Adam Smith himself does not recommend that governments should actively outlaw or break up “combinations” by workers. Similarly, he doesn’t recommend that government actively break up or regulate collusion by capitalists, including combinations by employers “to lower the price of work” (WN p. 84), even though he definitely regards the effects of collusion by capitalists as harmful. Instead, he merely insists that government should not assist efforts at collusion, and seems to expect that, in the long run, the self-correcting dynamics of the market will generally, though perhaps not perfectly, solve these problems by themselves.

However, many economic liberals have favored anti-union laws on the grounds that they prevented harmful, unjust, and illegitimate interference with the self-regulating market. For example, during the French revolution a 1791 law named after Le Chapelier not only outlawed guilds on economic-liberal grounds, but also outlawed unions, strikes, etc. (This law stayed on the books through the 1860s, at which point the ban on unions was softened.
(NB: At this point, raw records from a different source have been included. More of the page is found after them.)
[LDA] HgCd2Te3 (110) surface (space group Cmc21), 13.8 Å thick layer: electron affinity χ = 4.54 eV
[HSE06] ordered Mg0.25Zn0.75O (space group P21/m), neutral point defect V_{O} (next to 2 Mg and 4 Zn), supercell size: 32 atoms: calculated maximum gap around the Fermi energy = 2.001 eV, calculated gap between the highest occupied and lowest unoccupied levels = 2.001 eV; vs measured: Mg0.25Zn0.75O (alloy, P63mc): band gap = 3.83 eV (film, optical absorption)
[PET-OMat-S (machine-learned potential)] SnPbLi2S2Se2 (space group P2) (remark: doubtful: it relaxed to a cell whose proportions differ from the given one's by over 8%): mean atomic volume = 24.7 Å³ per atom
[HSE06] Ti5SiO12 (space group P1): calculated band gap = 5.14 eV
[BEEF-vdW] SnRh4Y2Mg2Si3 (space group Cm) (remark: doubtful: it includes the strain energy of another functional's geometry): enthalpy of mixing ΔH_mix from the P-3m1 end members MgYRh2Sn2 and MgYRh2Si2 = 5.871 meV per atom
[SevenNet-l3i5 (machine-learned potential)] Pt2Ir4Mo5W (space group Pmm2), neutral point defect Pt_{Mo} (site 3 of 5), supercell size: 48 atoms, reference: pure elements: defect formation enthalpy ΔHf = -0.26 eV
[r2SCAN] In2BAs3 (space group P3m1): a = 4.027 Å, cell length c = 20.09 Å
[r2SCAN] GaIr4Y4 (space group C2/m), neutral point defect Ga_{Ir} (9-fold site), supercell size: 27 atoms: density of states within about 0.4 eV of the Fermi energy = 0.597 states/eV per atom
[N12] SnRhLa (10-10) surface (space group P-62m), 19.3 Å thick layer: density of states within about 0.2 eV of the Fermi energy = 0.739 states/eV per atom
[HSE06] Cu3AsS4 (space group P-43m), point defect Mn_{Cu}, 1 out of 12: total magnetization of the cell = 4.948 μB, maximum site-projected spin moment = 4.341 μB
[rev-vdW-DF2] TiPt4S3Se7 (space group P3m1), I substituting for S (site 1 of 3), 1 in 9: density of states within about 0.4 eV of the Fermi energy = 0.298 states/eV per atom
[PBEsol] AuCuO2 (space group I4122): density of states within about 0.4 eV of the Fermi energy = 0.474 states/eV per atom
[PBEsol] CrRhPtPd (space group Pm), neutral Pd-on-Pt antisite, 32-atom cell: density of states within about 0.4 eV of the Fermi energy = 0.981 states/eV per atom, total magnetization of the cell = 0.000 μB, maximum site-projected spin moment = 1.556 μB
[mBEEF] SnAuYCa (110) surface (space group F-43m), 7.8 Å thick layer (remark: doubtful): density of states within about 0.2 eV of the Fermi energy = 0.366 states/eV per atom
[PBEsol] Ni6RhW (100) surface (space group I4/mmm), 3.6 Å thick layer: calculated band gap = 0.00 eV
[r2SCAN] Sn2Ti2ZrSe10 (space group C2/m), isolated sheet, 1 layer thick: electron affinity χ = 5.42 eV
[HISS] V6PdPtSi2Ge2 (space group Pm) (remark: doubtful: it includes the strain energy of another functional's geometry): enthalpy of mixing ΔH_mix from the Pm end members PtPdV6Si4 and PtPdV6Ge4 = 3.508 meV per atom
[BEEF-vdW] Ga8RhSc2 (space group Cmmm), point defect Hf_{Sc}, 1 out of 6 (remark: doubtful: it includes the strain energy of another functional's geometry): substitution energy = 0.61 eV
[PBEsol] alpha″-Fe8N: magnetic moment per atom = 2.03 μB per atom; vs measured: saturation moment per atom = 2.7 μB (apparent average per Fe atom)
[GAM] Al5GaAs5Sb (space group P3m1), neutral point defect Al_{Ga}, supercell size: 48 atoms, reference: pure elements: defect formation enthalpy ΔHf = 0.96 eV
[r2SCAN+rVV10] VNb3O10 (space group Pm): electron band mass = 2.13 m_e
[r2SCAN+rVV10] Sr2CoWO6 (space group P21/c), V substituting for W, 1 in 4: total magnetization of the cell = 13 μB, maximum site-projected spin moment = 2.850 μB
[PET-OMAD-S (machine-learned potential)] Zr4N4TeSe (space group C2/m): modulus of rigidity (Hill average) = 70.87 GPa, Young's modulus E in the Hill approximation = 183.0 GPa, highest Gamma-point phonon wavenumber of the calculated cell = 649.7 cm^-1, enthalpy of mixing ΔH_mix from the P63/mmc end members Zr2N2Se and Zr2N2Te = 15.40 meV per atom, ν_VRH = 0.291, isotropic aggregate VP = 6.011 km/s
[r2SCAN] Bi2CdSrK2 (space group P-4m2): mass per unit volume = 4.979 g/cm3, average distance from each atom to its closest neighbor = 3.374 Å, mean interatomic distance between strontium and its 4 nearest neighbouring atoms = 3.227 Å, mean interatomic distance between cadmium and its 4 nearest neighbouring atoms = 3.227 Å
[r2SCAN] ordered CdS0.5Te0.5 (010) surface (space group Pmc21), 22.5 Å thick layer: ionization energy = 5.45 eV
[r2SCAN] Mo8W3 (space group C2/m), point defect Ta_{Mo} (site 4 of 4), 1 out of 24: density of states within about 0.4 eV of the Fermi energy = 0.520 states/eV per atom
[MS-PBEl] Zn2Rh2Mg (space group P4/mbm): density of states within about 0.2 eV of the Fermi energy = 0.343 states/eV per atom
[LDA] SnFe3 (space group P63/mmc), point defect Pt_{Fe}, 1 out of 18: density of states within about 0.4 eV of the Fermi energy = 0.970 states/eV per atom, near-EF spin polarization = -36.22 %, total magnetization of the cell = 36.14 μB, maximum site-projected spin moment = 2.148 μB
[HISS] AgLaF4 (101) surface (space group P4/mmm), 9.9 Å thick layer: electron affinity χ = 2.39 eV
[LDA] Al5Ga2InN8 (space group P-4m2), neutral point defect V_{N} (next to 2 Al, 1 Ga and 1 In), supercell size: 32 atoms: total magnetization of the cell = 0.926 μB, maximum site-projected spin moment = 0.223 μB
[HSE06] AlZn3Ca (space group I4mm): calculated band gap = 0.00 eV
[TASK] Cr5Fe3 (space group Cmmm): magnetic moment per atom = 0.91 μB per atom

But labor unions weren’t fully legalized in France until the 1880s—which doesn’t mean they didn’t exist in practice before then.) In the US the Sherman Anti-Trust Act, passed in 1890, outlawed monopolies, cartels, and other anti-competitive practices. For Senator Sherman, the main target of the act was supposed to be collusion by big corporations (in the current sense of the word “corporation”). But for a long time the Sherman Anti-Trust Act was used mostly against unions—in 1894, for example, it was used to help crush the American Railway Union, one of the largest unions in the US, during the Pullman Strike. And so on.

=> So here are some questions to consider. Let's start with Adam Smith. Smith favors allowing the self-regulating market to operate freely according to its own “natural” dynamics, opposes interferences with the operation of the market, and argues that any forms of collusion that reduce competition are likely to have harmful effects in terms of the larger “public interest.” More specifically, Smith persistently attacks “corporations” (in the older sense of the term) and the “corporation spirit”.

Well, isn’t unionism a classic example of the “corporation spirit”? But Smith (unlike many of his later followers, right down to the present) doesn’t seem especially worried or upset about labor unions. Why not?

=> And that brings us back to John Stuart Mill. Mill doesn’t seem especially worried about unions either; in fact, he isn’t even hostile toward them. Why not?

And why does Mill oppose “laws against combinations of workmen to raise wages” (i.e., unions)? His reasons for opposing anti-union laws can’t be precisely the same as his reasons (which are also Smith’s reasons) for opposing tariffs and other “interferences” with international trade. So what are Mill’s reasons & justifications for opposing anti-union laws? Ponder further.